When Will Comcast Demand Our Firstborn?

The NBC 10/WHYY partnership is great for the cable giant. For Philly, not so much.

NBC 10 anchor Renee Chenault-Fattah delivered the news with the biggest TV smile in her arsenal. “We have an exciting new partnership to tell you about. NBC 10 is teaming up with WHYY public radio and its community website Newsworks.” Anchor Dawn Timmeney sat next to Renee smiling and nodding in agreement as she continued. “It’s all in an effort to create innovative ways of gathering and reporting the news.”

Anything can be made to sound positive when delivered by two smiling news women from a nice bright, shiny news desk. But this new alliance between NBC 10 and Newsworks is fraught with real concerns on both sides of the partnership.

Lets start with NBC 10, which is owned and operated by NBC, which was recently swallowed up by Philadelphia-based cable giant Comcast. Before the takeover, NBC cut its 10 TV stations to the bone, including NBC 10 in Philly, to get them ready for market. Comcast has re-invested in the stations, but the staff is still not back to its pre-takeover level.

The New York Times sees the partnerships between NBC stations and nonprofit news-gathering operations as a way to make up for the shortfall. In a December 6th piece called “For Local NBC Stations, Collaborative Journalism,” Brian Stelter wrote, “The partnerships will in some cases allow the stations to cover more news and conduct more investigations without adding more staff directly.”

So Comcast may have found an “innovative” way of getting a nonprofit company to do the work that it would normally have to pay a union member to do. Most NBC 10 news employees are covered by the unions AFTRA, IBEW or IATSE.

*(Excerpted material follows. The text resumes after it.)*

Computed values

[LDA on r2SCAN+rVV10 geometries] w-Al0.875B0.125N with a 180° domain wall on (11-20), inversion domain boundary of armchair type, one random atomic arrangement on 240 sites, no configurational averaging (remark: not checked against measurements): E_DW = 328 mJ/m², average barrier to domain-wall displacement by one step with the wall constrained to stay planar = 266 mJ/m²
[HSE06 on r2SCAN+rVV10 geometries] the 180° domain wall on (100) in tetragonal BaTiO3, at -1.5% biaxial strain across the polar axis (remark: not checked against measurements): E_DW = 19 mJ/m²
[HSE06 on r2SCAN+rVV10 geometries] the 180° domain wall on (10-10) in wurtzite ZnO, the zigzag inversion boundary IDB*, at +2% biaxial strain across the polar axis (remark: not checked against measurements): E_DW = 128.4 mJ/m², domain-wall motion barrier per unit wall area = 174.9 mJ/m²
[DFT (PBEsol)] 180° domain wall on the (010) plane of Pca2_1 ZrO2, wall model: tetragonal pattern reversed, polar layers in register (local Pbca symmetry), ε_biaxial = -1% across the polar axis (remark: not checked against measurements): E_DW = -34 mJ/m², coherent wall-motion barrier per step with O passing through the cation plane = 175.8 mJ/m², change in P across the wall, with O moving through the cation plane = 131.0 μC/cm2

NBC is paying for the services of WHYY and Newsworks with a donation. How much? That has not been disclosed. The Newsworks website, “in the interest of transparency,” has a “How we’re funded” page, but the site does not list the NBC contribution yet.

Most of the funding to Newsworks and WHYY comes from private contributions, but some comes from the government. Do those private contributors have a problem with funding the news coverage for an NBC station? Should taxpayers be helping Comcast keep expenses low by sourcing out work to nonprofits?

WHYY, and now Newsworks, has always operated as an independent voice in a media world dominated by corporate interests. While WHYY does receive corporate donations, it has never been in a “partnership” with a media conglomerate to “gather and deliver the news.” How much influence will Comcast and/or NBC 10 now have on what Newsworks covers? On the most basic level, can WHYY and Newsworks now be trusted to report on Philadelphia’s largest company?

WHHY president and CEO Bill Marrazzo recently boasted, “We just don’t compromise or negotiate on the presentation of our journalistic integrity. We allow our reporters to make those decisions, not our funders.”

Now Marrazzo not only has a “funder,” but a “news-gathering partner.” And it’s Comcast, for crying out loud. It could be argued that just by entering into this relationship, Marrazzo has already made a small compromise. It will be up to him to make certain it is not a bigger one.